WHAT TO DO. Everything from the line containing "NaCl-type InP was" through the line containing "Within DFT (PBEsol), monoclinic" in the listing below should be copied exactly, and nothing more.
----
Calculations on rhombohedral Pb₂SSe [R3̄m] with RPBE yield a calculated smallest direct gap of 0.728 eV. When PbS0.5Se0.5 (alloy, Fm-3m) is measured, the band gap is 0.33 eV (300 K).

Calculations on monoclinic TiSiO₄ (titanium orthosilicate) [P2] (biaxial ε∥ = +2%, (010) plane) with PBE yield a lattice constant a of 6.043 Å, a lattice constant b of 5.340 Å, a lattice constant c of 9.570 Å, a density of 2.258 g/cm³, a mean distance to the nearest neighbour of 1.687 Å and a shortest distance from Si to its first shell of neighbours of 1.633 Å.

With PBE, we obtain for rhombohedral Li₂TiMoO₆ [R3] (remark: doubtful) a mean electron mass of 1.67 m_e.

With rev-vdW-DF2, we obtain for CdSnS2 [P-6m2] a volume of 31 Å³/atom.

Calculated properties

1. Sc2PdGe in Fm-3m: r²SCAN calculated band gap 0.00 eV
2. perovskite SmGaO3: HSE06 (remark: 4f levels left out) calculated band gap 5.70 eV
3. Ca5(PO4)3F in P63/m, No. 176: HSE06 calculated band gap 7.48 eV
4. RbLiHgTe2 in I-4m2, No. 119: DD-r2SCANH with spin-orbit coupling calculated band gap 1.50 eV
5. SrCaGe in Pnma: TASK calculated band gap 1.31 eV
6. In2TeS2 in I41md, No. 109: HSE06 calculated band gap 2.50 eV
7. RhSbS in P213, No. 198: HSE06 calculated band gap 1.50 eV
8. Na2HgPb in Cmcm: r2SCAN+rVV10 calculated band gap 0.00 eV
9. Mg2SnSe4 in Pnma: HSE06 calculated band gap 2.40 eV
10. Rb2PO3F in Pnma, No. 62: HSE06+D3 calculated band gap 6.38 eV
11. BaZnS2 in Pnma, No. 62: HSEsol calculated band gap 2.76 eV
12. K4Ti2(O2)2F8·H2O in C2/c, No. 15: HSE06 calculated band gap 4.67 eV
13. cubic GeTe in Fm-3m, No. 225: r²SCAN calculated band gap 0.19 eV [observed: GeTe (amorphous): optical gap 0.7 eV (amorphous)]
14. Sr8Bi5I in I-4: HSE06 calculated band gap 1.15 eV
15. SrTiTeO6 in P312: DD-RSH-CAM with spin-orbit coupling calculated band gap 6.14 eV
16. CoRu3 in Pm-3m, No. 221: r²SCAN calculated band gap 0.00 eV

First-principles data

Task: estimate the HSE06 result for tetragonal LiLa2CuO2S2 (P-4m2).
Answer: energy of formation -2.46 eV per atom

Q: What does optPBE-vdW give for monoclinic Sn5STe4 (C2/m) (remark: doubtful: it includes the strain energy of another functional's geometry)?
A: The energy of formation is -0.34 eV per atom.

Task: estimate the PBEsol result for hexagonal Pb3S2Te (P63mc).
Answer: energy of formation -0.31 eV per atom

Q: What does PET-OMAD-S (machine-learned potential) give for rhombohedral CsSbSeTe (R3m)?
A: The energy of formation is -0.59 eV per atom.

Task: estimate the mBEEF result for tetragonal La2FeIr4Pb3 (P-4m2) (remark: doubtful: it includes the strain energy of another functional's geometry).
Answer: energy of formation -0.21 eV per atom

Task: estimate the optB88-vdW result for tetragonal Li2AlH5 (P4/mmm) (remark: doubtful: it includes the strain energy of another functional's geometry).
Answer: energy of formation -0.20 eV per atom

Task: estimate the BEEF-vdW result for famatinite-type In3GaAs4 (I-42m).
Answer: energy of formation -0.25 eV per atom

Q: What does PBEsol give for D022 TaPd3 (I4/mmm)?
A: The energy of formation is -0.52 eV per atom.
Experiment gives it a formation enthalpy of -144.4 kJ/mol (direct synthesis calorimetry at 1473 K).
{"compound": "substrate-free film of 8 cation planes cleaved parallel to (111) from a rhombohedral HfO2 crystal (R3)", "system": "indexed on a 5.1 × 5.1 × 5.1 Å cell, bare, faces named by its polarization as cut", "method": "LDA on r2SCAN+rVV10 geometries", "remark": "not checked against measurements", "parent-crystal ΔE vs. bulk monoclinic (P21/c) [meV per cation]": 182.9}
{"compound": "slab model of the orthorhombic Pbcn ZrO2 (100) surface (free-standing, 5 cation layers)", "system": "indexed on a 5.0 × 5.6 × 5.2 Å cell, bare", "method": "HSE06 on r2SCAN+rVV10 geometries", "remark": "not checked against measurements", "parent-crystal ΔE vs. bulk monoclinic (P21/c) [meV per cation]": 112.1}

cubic MgIr2In (space group Fm-3m) was studied in DFT (r2SCAN), where its atomic volume equals 15.8 A^3/atom.
rhombohedral ordered Mg0.5Zn0.5O (space group R3m) was studied in WC (remark: doubtful), where its harmonic mean of the directional hole effective masses equals 0.712 m_0.
Within DFT (r2SCAN), Pb2HfZrO6 (space group P1) (at 1.5 GPa) (remark: without LO-TO splitting) is found to have a highest Γ-point phonon frequency of 791 cm-1.
NaCl-type InP was studied in DFT (PBEsol) (remark: doubtful), where its dimensionless electron–phonon coupling λel-ph equals 0.852.
Within DFT (LDA), trigonal TiNi2As2 (space group P-3m1) is found to have a formation energy from the elements of -0.56 eV atom⁻¹.
Within DFT (LDA), orthorhombic BeZn2S3 (space group Imm2) is found to have a bulk modulus K of 91 GPa.
Within DFT (r2SCAN), Cu2AlBS4 (space group I-4) (-0.8% biaxial strain in the (001) plane) is found to have an atomic volume of 16.0 A^3/atom.
Within PET-OMat-S (machine-learned potential), rhombohedral Mg2NiAg3 (space group R-3m) (on the lattice of Mg2NiCu3) is found to have a lowest Γ-point phonon frequency excluding acoustic modes (imaginary reported as negative) of -93.89 cm-1.
moganite (SiO2) (space group C2/c) (+3% biaxial strain in the (100) plane) was studied in DFT (r2SCAN), where its calculated min. direct gap equals 6.669 eV. Measurements on unstrained SiO2 (P42/mnm) find an optical gap of 8.75 eV (single crystal, 290 K, optical absorption threshold).
Within DFT (PBEsol), monoclinic ordered Al0.5In0.5P0.5Sb0.5 (space group Cm) is found to have a formation energy from the elements of -0.21 eV atom⁻¹.
Within PBEsol+D3, triclinic Na2LiH3I2ClBr3 (space group P1) is found to have an electron effective mass m* of 0.36 m_0.
Within DFT (PBEsol), In2Te (space group P-3m1) is found to have an atomic volume of 29.6 A^3/atom.
Within vdW-DF3-opt2, orthorhombic ordered BaSn0.5Ge0.5 (space group Amm2) is found to have a near-Fermi-level density of states (DOS, window half-width ≈ 0.2 eV) of 0.388 states/eV per atom and a Fermi velocity averaged over the Fermi surface of 3.103 10⁵ m/s.
Within DFT (PBEsol), Nb2VS3 (space group R32) is found to have a near-Fermi-level density of states (DOS, window half-width ≈ 0.4 eV) of 0.683 states/eV per atom, a mixing enthalpy with respect to P-6m2 NbS and P-6m2 VS of 22.24 meV per atom, a GH of 112.3 GPa, a VRH Young's modulus of 282.1 GPa, a highest Gamma-point phonon wavenumber of the calculated cell of 408.3 cm-1 and a Poisson's ratio from the Hill-averaged bulk and shear moduli of 0.256.
Within DFT (LDA), cubic HfIrGa (space group F-43m) is found to have a calculated Eg of 0.00 eV.
Within DFT (r2SCAN), tetragonal Cu2In (space group P4/nmm) is found to have a ρph(300 K) in the ab plane of 5.182 uOhm cm, a phonon-limited resistivity along the c axis at room temperature of 5.729 uOhm cm, a dimensionless electron–phonon coupling λel-ph of 0.400 and a mean free path le of conduction electrons at room temperature of 13.87 nm.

First-principles data

| Compound | Symmetry | Functional | Result |
|---|---|---|---|
| B1 lead(II) sulfide | - | r2SCAN, for its lowest face | surface energy 0.25 J m-2; surface ionization energy 4.41 eV |
| monoclinic Na<sub>3</sub>AgCu<sub>4</sub>O<sub>8</sub> | C2/m | r2SCAN+U, for its lowest face | surface energy 0.36 J m-2; work function Φ 5.38 eV |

{"compound": "the gas-phase dissociation iPr-fmd⁻ → (CH3)2CHNCHNC(CH3)2⁻ + H", "system": "parent molecule: the neutral radical of the N,N'-diisopropylformamidinato ligand", "method": "ωB97M-V//ωB97X-D3(BJ)", "remark": "not checked against measurements", "dissociation energy at 0 K [eV]": 3.51}
{"compound": "gas-phase dissociation CuF(vtms)⁺ (rearranged) → CuF⁺ + SiMe3(vinyl)", "system": "vtms: vinyltrimethylsilane", "method": "ωB97M-V//ωB97X-D3(BJ)", "remark": "not checked against measurements; the double hybrid and the other functionals disagree", "dissociation energy at 0 K [eV]": 3.57}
----
ANSWER FOR THE TASK.
NaCl-type InP was studied in DFT (PBEsol) (remark: doubtful), where its dimensionless electron–phonon coupling λel-ph equals 0.852.
Within DFT (LDA), trigonal TiNi2As2 (space group P-3m1) is found to have a formation energy from the elements of -0.56 eV atom⁻¹.
Within DFT (LDA), orthorhombic BeZn2S3 (space group Imm2) is found to have a bulk modulus K of 91 GPa.
Within DFT (r2SCAN), Cu2AlBS4 (space group I-4) (-0.8% biaxial strain in the (001) plane) is found to have an atomic volume of 16.0 A^3/atom.
Within PET-OMat-S (machine-learned potential), rhombohedral Mg2NiAg3 (space group R-3m) (on the lattice of Mg2NiCu3) is found to have a lowest Γ-point phonon frequency excluding acoustic modes (imaginary reported as negative) of -93.89 cm-1.
moganite (SiO2) (space group C2/c) (+3% biaxial strain in the (100) plane) was studied in DFT (r2SCAN), where its calculated min. direct gap equals 6.669 eV. Measurements on unstrained SiO2 (P42/mnm) find an optical gap of 8.75 eV (single crystal, 290 K, optical absorption threshold).
Within DFT (PBEsol), monoclinic ordered Al0.5In0.5P0.5Sb0.5 (space group Cm) is found to have a formation energy from the elements of -0.21 eV atom⁻¹.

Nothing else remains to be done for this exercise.